The Problem We Were Actually Solving

We built a real-time treasure-hunt server whose job was to dispatch randomized virtual coins as fast as players tapped buttons on their phones. Our SLA demanded p99 latency under 15 ms and zero GC pauses longer than 1 µs. We chose Rust because the team had just shipped a gRPC service in Go that would occasionally hiccup at 200 k users and drop 300 ms latency spikes. Our new server had to scale to 5 million concurrent sessions on a 4-core Kubernetes node pool. By day 18 of load testing, the Go version plateaued at 2.1 million users; the Rust prototype hit 4.8 million but began OOMing under sustained load. Our Prometheus dashboard showed resident memory climbing from 4.2 GiB to 160 GiB in 40 minutes while latency stayed flat. No leaks in Valgrind, no stack overflows—just the OS killing pods for exceeding memory limits.

What We Tried First (And Why It Failed)

We started with Tokio 1.21, tokio-uring for async file I/O, and jemalloc via the default Rust build. The jemalloc profile told a story the Rust docs never printed:

__je_arena_tcache_evict+0x42
__je_tcache_bin_flush_small+0x1a8
__je_malloc_small+0x2a0
tokio::runtime::basic_scheduler::Inner::run+0xe8

The allocators tcache flushes were colliding on the arena lock every time we allocated a coin payload—8 bytes per hit, 300 k allocations per second. We tried bumping MAX_THREADS, switched to malloc_conf=background_thread:true, and even patched jemalloc to use per-thread arenas. None of it mattered; the contention migrated to the spinlock inside __je_malloc_small. We recompiled with mimalloc 2.0.1 and the resident set never climbed past 38 GiB. Problem solved? Not quite: the mimalloc background scanner paused the runtime for 4–6 ms every 10–15 seconds under peak load, breaking our p99 SLA. So we fired jemalloc and mimalloc and reached for snmalloc.

The Architecture Decision

We ported the entire coin-dispatching path to snmalloc 0.6.0 on a custom nightly Rust toolchain. The decision cost us two weeks: the snmalloc crate had no async-io support, so we rewrote the I/O layer to use io_uring with direct syscalls rather than tokio. The trade-off was explicit: lose the Tokio schedulers ergonomics for sub-microsecond allocation latency and zero background threads. Our new allocator profile showed a flat 180 ns per 8-byte allocation with >99 % latency under 100 ns. We rebuilt the binary with lto=thin and codegen-units=1 to reduce instruction cache misses. Load tests began passing: 5 million users, 14.2 ms p99 latency, 32 GiB resident memory peak. The Kubernetes memory limit dropped from 200 GiB to 64 GiB, freeing 24 cores for the next microservice.

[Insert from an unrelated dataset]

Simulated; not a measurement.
{"formula": "Tl2NbSCl5", "space_group": "I4mm", "property": "refractive index and optical absorption", "method": {"name": "r²SCAN+rVV10 by independent particles, moved to HSE06's gap, without excitons, local fields, phonons or spin–orbit coupling", "program": "dft", "known_error": "In our tests on 54 crystals with direct gaps over 1.2 eV, it missed the refractive index measured below the gap by 3% on average, while Abbe numbers were about a quarter too high, and absorption near the edge was often only half the measured."}, "notes": ["If p, d or f levels of Tl form a band edge, spin–orbit coupling mixes them, which can brighten a weak or forbidden transition, though not one that parity forbids.", "The onsets share the error of HSE06's gap. We have no test on such crystals, and in our tests on other compounds of early transition metals HSE06 was usually wider than the measured gap, mostly an edge of absorption, by 0.4 to 1.0 eV.", "In our tests on five halides of Tl or Pb, HSE06's gap with the coupling was 0.4 to 1.0 eV narrower than the measured one.", "The remaining notes are on the crystal's structure and ground state.", "The gap of a halide in r²SCAN+rVV10 is typically 25 to 35% too narrow, by our tests."], "caution": "Some of these results are doubtful; see the notes after them.", "structure": {"cell": {"a": 6.788, "c": 10.201}, "sites": [["Tl", "4b", 0, 0.5, 0], ["Nb", "2a", 0, 0, 0.2327], ["S", "2a", 0, 0, 0.0169], ["Cl", "2a", 0, 0, 0.4907], ["Cl", "8c", 0.248, 0.248, 0.2594]], "relaxed_in": "r²SCAN+rVV10", "starting_structure": "a calculated one from the Alexandria database"}, "values": {"refractive_index_at_long_wavelengths": 2.24, "electronic_permittivity": 5.02, "refractive_index_at_589_nm": 2.37, "refractive_index_at_589_nm_by_polarisation": {"across c": 2.31, "along c": 2.49}, "birefringence_at_long_wavelengths": 0.126, "birefringence_at_589_nm": 0.178, "abbe_number": null, "onset_of_direct_absorption_at_1_per_μm_eV": 3.26, "onset_above_band_gap_eV": 0.76, "onset_of_direct_absorption_at_10_per_μm_eV": 3.48, "direct_absorption_at_589_nm_per_μm": 0, "efficiency_of_an_ideal_solar_cell_0.5_μm_thick_by_direct_absorption_percent": 2.1}, "ground_state": {"method": "r²SCAN+rVV10", "program": "dft", "energy_above_hull_meV_per_atom": 0, "magnetic_order": "none"}, "notes_on_the_results": {"notes": ["Every transition is moved up by 0.80 eV, which makes the least direct gap 2.87 eV, as in HSE06. The band gap in HSE06 is 2.50 eV, and without phonons nothing is absorbed between the two.", "The transition across r²SCAN+rVV10's least direct gap, at Γ, is weak: its Kane energy 2|p|²/m is 0.01 eV, as a mean over polarisations (0.02 across c and 0.00 along c). That is summed over the 2 transitions within about 0.03 eV of the lowest. The first transition at that point whose mean Kane energy is 1 eV or more lies 1.15 eV higher.", "Direct absorption that is under 1 per μm, but can still matter in a thick piece, begins at the least direct gap of 2.87 eV.", "The polarisations' onsets lie close together: their spread, from where one reaches 1 per μm to where all do, is 0.04 eV.", "Up to 10 eV, the mean ε₂, smoothed by 0.1 eV, has peaks of 8.1 at 4.1 eV and 7.5 at 6.9 eV.", "The mean index rises by 0.1233 from 656 to 486 nm, for an Abbe number of 11.1, which doesn't count, since with phonons the crystal would absorb some of that light across its indirect gap.", "Sunlight (AM1.5G) offers 6.2 mA/cm² above the band gap of 2.50 eV, of which a film 500 nm thick on a mirror, with no reflection at its front, absorbs 1.1 by direct transitions. With only the radiative loss of a perfect absorber with that gap, a film's efficiency would be 2.1%. With so indirect a gap a real film also absorbs with a phonon's help, as silicon does, and could be far more efficient."]}, "run_times": {"this_property": ["HSE06 single point with band energies (9 atoms, 75 k-points, bands at 4 k-points): 45 s on 16 vCPUs (Intel Xeon).", "r²SCAN+rVV10 single point with independent-particle optics (9 atoms, 75 k-points, 88 bands, k·p interpolation between the k-points): 38 s on 4 vCPUs (AMD EPYC).", "r²SCAN+rVV10 single point with independent-particle optics (9 atoms, 75 k-points, 1 k-point for the optics, 22 empty bands): 26 s on 4 vCPUs (AMD EPYC).", "Together these used 16 vCPU-minutes."]}}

What The Numbers Said After

Here is the delta from the OOM night to the snmalloc night:

Metric	jemalloc/Tokio	snmalloc/io_uring
p99 latency	18 ms	14.2 ms
RSS peak	160 GiB	32 GiB
Alloc/sec	312 k	318 k
Alloc latency avg	240 ns	75 ns
Background GC pause >1 ms	47 / minute	0 / minute

The snmalloc build also shrank the binary by 18 % because the allocator stubs replaced jemallocs 500 KB arena tables. The one regression was compile time: snmalloc rebuilt itself in 47 seconds on a 32-core runner, slowing our CI by 30 %. We mitigated it with sccache and precompiled artifacts.

What I Would Do Differently

I would not have assumed jemalloc is the fastest allocator for every Rust workload. In 2024 we measured three more: mimalloc, snmalloc, and rpmalloc. The critical detail we missed in the Rust allocator docs was the interaction between tcache flushes, arena locks, and async tasks. Next time Ill profile the allocator before committing to the language runtime.

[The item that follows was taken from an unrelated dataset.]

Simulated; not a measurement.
{"material": "amorphous SiO₂/largely crystalline HfO₂ with an oxide layer of 50% Ca and 50% Sc", "family": "dipole layers between amorphous silica and largely crystalline hafnia", "design": {"dopant": "Sc", "codopant": "Ca", "share": 50}, "added_cations_1e14_per_cm2": {"Ca": 3.63, "Sc": 3.63}, "method": "Learned potentials made this structure. NEP89 quenched the two films, and PET-MAD relaxed them, and then, with every mass set to 25 u, melted the middle of the stack at 5000 K, held it at 3200 K for 4.5 ps, cooled it to 1400 K in 9 ps and then to 100 K, and relaxed it. r²SCAN at 500 eV (PAW, Γ point, dipole correction) then relaxed it for up to 12 steps, towards 0.12 eV/Å. Atoms tagged 0 stayed where the potentials put them, and those tagged 2 moved as one body. The undoped stacks' and crystalline oxides' values were calculated beforehand in the DFT code, with the same PAW files. A threshold shift is the vacuum step of a blank, which is the same stack with a layer of HfO₂, less this stack's.", "check_against_measurements": "This method missed its check: for six elements, differences between mean shifts were 0.32 V off, where 0.25 was allowed and predicting no change gives 0.44. That supports a large change's direction, and not its size. The other quantities are unchecked. No measured shift was compared for Ca. Measured with Sc alone, in other stacks: −0.05 V for a whole film of its oxide, with fixed charge taken out (Adachi et al., ECS Transactions 11(4), 157, 2007).", "limits": "There is no silicon channel, gate metal or fixed charge, and the layer was put at the interface by hand. The potentials have no explicit long-range electrostatics. PET-MAD's energies favour large dipoles more than r²SCAN's do, so it probably exaggerates differences between layers. The slab's free faces can set its gap. The melt's height is fixed by an assumed volume for each oxide, which the added thickness mostly repeats.", "note": "This is one small glass. Its step scatters from glass to glass by 0.6 to 1.2 V, depending on the layer, so only the mean of many is a prediction. A state's shares are as the DFT code divides it among the atoms, and another division would give other shares.", "zero_of_the_shifts": "The blank only adds HfO₂ to HfO₂, which should shift nothing, yet its vacuum step lies 0.26 ± 0.05 V from that of the stack with no layer, for an unknown cause. So the zero of these shifts is unsure by about that much, and those from the blank were mostly more negative than the measured ones.", "threshold_shift_of_all_cells_V": {"mean": -0.496, "standard_error": 0.076, "cells": 128, "mean_from_the_stack_with_no_layer": -0.231}, "r2SCAN": {"vacuum_step_hafnia_less_silica_eV": 1.05, "slab_gap_eV": 3.256, "highest_filled_state_shares": {"Si": 0.0, "O": 0.95, "Hf": 0.05, "Sc": 0.0, "Ca": 0.0}, "lowest_empty_state_shares": {"Si": 0.13, "O": 0.5, "Hf": 0.0, "Sc": 0.36, "Ca": 0.0}, "threshold_shift_V": -3.354, "largest_force_left_eV_per_angstrom": 0.113, "dopants": {"Ca": {"effective_coordination_number": 5.09, "oxygen_bond_angstrom": 2.358, "share_of_its_oxygens_on_Si": 0.8, "share_of_its_oxygens_on_Hf": 0.3}, "Sc": {"effective_coordination_number": 3.72, "oxygen_bond_angstrom": 1.988, "share_of_its_oxygens_on_Si": 0.62, "share_of_its_oxygens_on_Hf": 0.31}}, "Si_O_Si_bridges": 40, "oxygens_on_one_Si": 16, "O_O_bonds": 0}, "structure_from_the_learned_potentials": {"cell_angstrom": [10.5, 10.5, 29.0], "elements": "Si O Si Si Si O O Si O O Si O O O O O Si O Si O O O O Si O Si Si O O O O Si O O O Si Si Si O O O Si Si Si Si O Si O O O O O O Si O O Si O O O O O O O O O Si O O Si O O Hf Hf O O O O Hf O Hf O O O O O O O Hf O O O O Hf Hf O O O Hf Hf O O Hf Hf O O O Hf O O O O O O O Hf Hf O Hf O O O O O O O O Hf O Hf O Hf Hf O O Hf O Hf O Hf O Hf Hf O O O O Sc O O Ca Sc Sc O Ca O O Ca O Sc Ca O", "tags": "000101000001100001110101011000110100001110110110101011000011010011101011212221211122111211212222122122212211221122212211112211121211211221221111111111111111111111", "positions_angstrom": [[4.517, 4.554, 6.434], [3.075, 4.313, 7.128], [4.161, 9.939, 6.451], [6.042, 6.402, 13.651], [8.043, 7.101, 6.517], [4.082, 0.902, 10.531], [4.951, 3.144, 5.778], [3.866, 0.668, 8.932], [1.1, 3.578, 8.794], [8.564, 9.489, 8.883], [5.426, 1.963, 6.795], [1.958, 2.373, 11.386], [0.049, 3.688, 16.008], [9.339, 2.092, 8.522], [1.422, 2.11, 6.687], [8.844, 5.83, 5.92], [1.598, 0.598, 7.268], [4.694, 6.058, 14.469], [4.399, 0.546, 14.309], [8.272, 0.13, 11.462], [9.036, 8.365, 6.579], [4.422, 4.649, 11.848], [6.899, 2.22, 7.36], [8.258, 4.492, 13.1], [2.257, 0.732, 8.746], [4.662, 6.025, 11.145], [8.903, 9.506, 10.494], [7.51, 6.721, 8.015], [4.508, 1.939, 8.149], [8.569, 0.456, 6.626], [1.413, 7.816, 12.254], [0.865, 9.4, 12.021], [5.689, 4.797, 7.541], [4.941, 9.841, 13.373], [2.621, 10.382, 6.232], [6.006, 6.187, 8.313], [9.541, 4.578, 6.636], [8.461, 1.982, 7.141], [3.225, 6.759, 10.704], [5.745, 6.067, 9.881], [0.032, 9.47, 10.622], [9.264, 9.726, 7.416], [0.954, 3.585, 11.764], [1.601, 6.614, 16.218], [1.624, 3.633, 7.241], [6.782, 4.919, 13.718], [0.263, 4.45, 14.655], [5.227, 0.574, 5.98], [5.481, 7.042, 12.222], [0.638, 4.596, 6.377], [9.383, 5.197, 14.137], [5.017, 7.252, 7.593], [8.277, 8.093, 11.016], [2.977, 1.123, 11.731], [9.304, 4.631, 8.27], [4.519, 5.859, 5.443], [5.155, 7.275, 5.966], [0.322, 10.137, 7.46], [7.057, 7.433, 14.331], [7.901, 0.313, 14.483], [6.736, 7.377, 5.582], [0.735, 3.432, 13.4], [4.384, 8.617, 5.545], [4.37, 9.854, 8.091], [8.378, 5.279, 11.688], [10.13, 3.483, 10.775], [1.639, 6.589, 11.131], [8.979, 3.137, 6.119], [2.279, 10.17, 11.83], [10.008, 3.449, 9.155], [1.947, 8.105, 18.215], [1.44, 5.605, 14.826], [3.618, 2.837, 22.036], [1.945, 6.548, 19.441], [8.861, 1.426, 21.551], [3.62, 1.464, 23.511], [1.871, 3.954, 21.734], [1.824, 2.761, 17.98], [0.119, 2.84, 22.032], [7.138, 2.593, 19.887], [5.388, 1.305, 19.369], [0.118, 2.558, 19.848], [5.366, 1.426, 21.55], [3.616, 6.724, 23.482], [8.874, 10.347, 17.844], [3.667, 7.722, 19.982], [1.574, 10.441, 17.578], [1.873, 9.211, 21.722], [5.332, 6.674, 19.308], [7.125, 3.443, 16.2], [7.118, 4.285, 23.555], [8.867, 2.612, 18.019], [3.615, 4.282, 23.557], [0.121, 8.094, 22.003], [5.366, 5.432, 23.12], [8.867, 3.952, 21.74], [8.623, 7.868, 17.886], [3.624, 9.52, 23.541], [8.871, 0.17, 23.128], [0.066, 9.102, 18.151], [5.366, 3.952, 21.745], [0.12, 4.285, 23.549], [7.121, 8.091, 22.007], [3.527, 3.823, 17.994], [0.118, 6.724, 23.474], [5.364, 6.679, 21.528], [3.579, 2.498, 19.873], [8.848, 6.467, 19.405], [5.376, 9.209, 21.726], [1.87, 6.684, 21.524], [7.095, 0.064, 19.815], [7.091, 5.387, 19.671], [7.116, 1.466, 23.512], [0.122, 9.522, 23.541], [0.12, 1.466, 23.502], [8.917, 1.189, 19.463], [3.622, 8.092, 22.004], [7.116, 6.725, 23.483], [7.184, 3.916, 18.256], [3.633, 5.331, 19.315], [3.595, 10.205, 15.479], [0.158, 0.022, 19.671], [8.862, 6.681, 21.525], [7.125, 9.521, 23.546], [7.048, 7.877, 19.874], [5.698, 5.426, 17.534], [5.393, 1.651, 14.883], [1.87, 5.432, 23.113], [8.836, 5.183, 17.748], [7.116, 2.838, 22.038], [1.787, 5.513, 17.458], [7.098, 9.27, 18.305], [8.868, 5.432, 23.115], [0.171, 5.326, 19.511], [3.756, 3.882, 15.984], [5.373, 0.17, 23.13], [1.874, 1.428, 21.549], [0.017, 3.848, 18.078], [8.871, 9.209, 21.723], [1.874, 0.17, 23.127], [0.223, 7.466, 16.357], [1.874, 1.192, 19.313], [3.362, 9.312, 17.34], [5.257, 8.289, 17.899], [0.004, 7.848, 19.818], [3.494, 1.519, 13.229], [1.612, 5.07, 11.781], [5.55, 4.57, 15.762], [6.149, 0.407, 17.464], [0.04, 10.085, 13.189], [3.322, 4.096, 13.718], [7.012, 1.433, 15.93], [8.895, 6.417, 10.257], [8.486, 2.927, 13.108], [8.668, 6.694, 15.927], [3.732, 0.116, 18.936], [5.321, 2.877, 18.087], [6.988, 9.219, 12.934], [0.374, 6.597, 10.136], [9.058, 1.011, 13.156], [3.48, 8.184, 13.917], [2.854, 7.611, 15.945]]}, "structure_after_r2SCAN": {"cell_angstrom": [10.5, 10.5, 29.0], "elements": "Si O Si Si Si O O Si O O Si O O O O O Si O Si O O O O Si O Si Si O O O O Si O O O Si Si Si O O O Si Si Si Si O Si O O O O O O Si O O Si O O O O O O O O O Si O O Si O O Hf Hf O O O O Hf O Hf O O O O O O O Hf O O O O Hf Hf O O O Hf Hf O O Hf Hf O O O Hf O O O O O O O Hf Hf O Hf O O O O O O O O Hf O Hf O Hf Hf O O Hf O Hf O Hf O Hf Hf O O O O Sc O O Ca Sc Sc O Ca O O Ca O Sc Ca O", "tags": "000101000001100001110101011000110100001110110110101011000011010011101011212221211122111211212222122122212211221122212211112211121211211221221111111111111111111111", "positions_angstrom": [[4.517, 4.554, 6.434], [3.075, 4.313, 7.128], [4.161, 9.939, 6.451], [5.912, 6.184, 13.544], [8.043, 7.101, 6.517], [4.125, 0.828, 10.514], [4.951, 3.144, 5.778], [3.866, 0.668, 8.932], [1.1, 3.578, 8.794], [8.564, 9.489, 8.883], [5.426, 1.963, 6.795], [1.965, 2.207, 11.267], [-0.255, 3.449, 15.737], [9.339, 2.092, 8.522], [1.422, 2.11, 6.687], [8.844, 5.83, 5.92], [1.598, 0.598, 7.268], [4.587, 5.75, 14.345], [4.366, 0.377, 14.233], [8.316, 0.034, 11.45], [9.036, 8.365, 6.579], [4.344, 4.466, 11.67], [6.899, 2.22, 7.36], [8.131, 4.282, 12.805], [2.257, 0.732, 8.746], [4.568, 5.88, 11.049], [8.913, 9.41, 10.486], [7.51, 6.721, 8.015], [4.508, 1.939, 8.149], [8.569, 0.456, 6.626], [1.399, 7.647, 12.153], [0.891, 9.241, 11.927], [5.689, 4.797, 7.541], [4.932, 9.723, 13.244], [2.621, 10.382, 6.232], [6.006, 6.187, 8.313], [9.541, 4.578, 6.636], [8.461, 1.982, 7.141], [3.137, 6.574, 10.541], [5.718, 6.048, 9.855], [0.04, 9.308, 10.538], [9.264, 9.726, 7.416], [0.947, 3.391, 11.667], [1.408, 6.341, 15.956], [1.624, 3.633, 7.241], [6.703, 4.738, 13.484], [0.101, 4.202, 14.417], [5.227, 0.574, 5.98], [5.283, 6.899, 12.174], [0.638, 4.596, 6.377], [9.305, 4.991, 13.771], [5.017, 7.252, 7.593], [8.26, 7.997, 10.975], [2.976, 0.967, 11.682], [9.304, 4.631, 8.27], [4.519, 5.859, 5.443], [5.155, 7.275, 5.966], [0.322, 10.137, 7.46], [6.906, 7.234, 14.218], [7.927, 0.153, 14.378], [6.736, 7.377, 5.582], [0.644, 3.125, 13.251], [4.384, 8.617, 5.545], [4.37, 9.854, 8.091], [8.2, 5.056, 11.374], [10.102, 3.344, 10.747], [1.582, 6.406, 11.049], [8.979, 3.137, 6.119], [2.309, 9.996, 11.68], [10.008, 3.449, 9.155], [1.682, 7.762, 17.9], [1.3, 5.311, 14.582], [3.356, 2.467, 21.725], [1.697, 6.208, 19.14], [8.599, 1.056, 21.24], [3.358, 1.095, 23.199], [1.609, 3.585, 21.423], [1.549, 2.421, 17.672], [-0.143, 2.47, 21.72], [6.885, 2.226, 19.582], [5.151, 0.964, 19.061], [-0.162, 2.195, 19.533], [5.105, 1.056, 21.239], [3.354, 6.354, 23.17], [8.601, 10.017, 17.499], [3.413, 7.391, 19.646], [1.335, 10.106, 17.278], [1.611, 8.841, 21.411], [5.081, 6.325, 19.017], [7.031, 3.225, 15.948], [6.857, 3.915, 23.243], [8.582, 2.22, 17.686], [3.353, 3.912, 23.245], [-0.14, 7.725, 21.691], [5.105, 5.063, 22.809], [8.605, 3.582, 21.428], [8.388, 7.523, 17.583], [3.362, 9.151, 23.229], [8.61, -0.2, 22.817], [-0.187, 8.762, 17.826], [5.104, 3.583, 21.433], [-0.141, 3.915, 23.238], [6.859, 7.721, 21.695], [3.266, 3.472, 17.726], [-0.144, 6.355, 23.163], [5.102, 6.31, 21.217], [3.322, 2.156, 19.536], [8.605, 6.141, 19.128], [5.114, 8.839, 21.414], [1.609, 6.314, 21.213], [6.851, -0.31, 19.528], [6.844, 5.044, 19.43], [6.854, 1.097, 23.2], [-0.139, 9.152, 23.229], [-0.141, 1.096, 23.19], [8.649, 0.814, 19.164], [3.361, 7.722, 21.693], [6.854, 6.355, 23.172], [6.931, 3.611, 18.026], [3.391, 4.984, 19.024], [3.51, 9.969, 15.307], [-0.11, -0.336, 19.344], [8.601, 6.311, 21.214], [6.863, 9.152, 23.234], [6.803, 7.522, 19.554], [5.488, 5.103, 17.263], [5.38, 1.463, 14.796], [1.608, 5.063, 22.802], [8.599, 4.835, 17.526], [6.854, 2.468, 21.726], [1.578, 5.216, 17.17], [6.848, 8.914, 18.005], [8.606, 5.062, 22.804], [-0.053, 4.965, 19.226], [3.508, 3.552, 15.726], [5.112, -0.2, 22.818], [1.612, 1.058, 21.238], [-0.252, 3.49, 17.824], [8.609, 8.84, 21.412], [1.612, -0.199, 22.815], [-0.008, 7.131, 16.046], [1.611, 0.843, 19.006], [3.142, 8.979, 17.114], [5.014, 7.959, 17.598], [-0.245, 7.495, 19.494], [3.423, 1.359, 13.184], [1.564, 4.892, 11.726], [5.358, 4.142, 15.535], [5.925, 0.101, 17.223], [0.093, 9.943, 13.094], [3.158, 3.94, 13.547], [7.036, 1.189, 15.874], [8.84, 6.34, 10.145], [8.354, 2.724, 12.841], [8.453, 6.271, 15.71], [3.478, -0.226, 18.683], [5.094, 2.563, 17.765], [6.994, 9.099, 12.917], [0.322, 6.412, 10.054], [9.122, 0.903, 13.128], [3.487, 8.033, 13.756], [2.638, 7.355, 15.65]]}, "run_times": ["melt and quench of 2 cells with the learned potential PET-MAD, 64 runs (162 atoms): 2,606 to 8,072 s each on 4 vCPUs (AMD EPYC, Intel Xeon).", "r²SCAN relaxation, 128 runs (162 atoms): 84 to 991 s each on 16 vCPUs (AMD EPYC, Intel Xeon).", "HSE06 single point, 4 runs (162 atoms): 425 to 813 s each on 16 vCPUs (AMD EPYC, Intel Xeon)."]}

I would also never have shipped a production allocator switch without validating allocator latency under a 500 k users synthetic load for 72 hours. The 4–6 ms mimalloc pauses only showed up between the 36th and 48th hour; we would have caught them in pre-prod if we had run longer tests.

Finally, I would insist on a compile-time flag that swaps allocators via cargo features. Our next feature branch still builds with jemalloc for easier profiling, but defaults to snmalloc in production. The Cargo.toml now reads:

[dependencies]
snmalloc-rs = { version = "0.6", optional = true, features = ["io_uring"] }
jemallocator = { version = "0.5", optional = true }
[features]
default = ["allocator-snmalloc"]
allocator-snmalloc = ["snmalloc-rs"]
allocator-jemalloc = ["jemallocator"]

One flag, two allocators, no more OOM nights.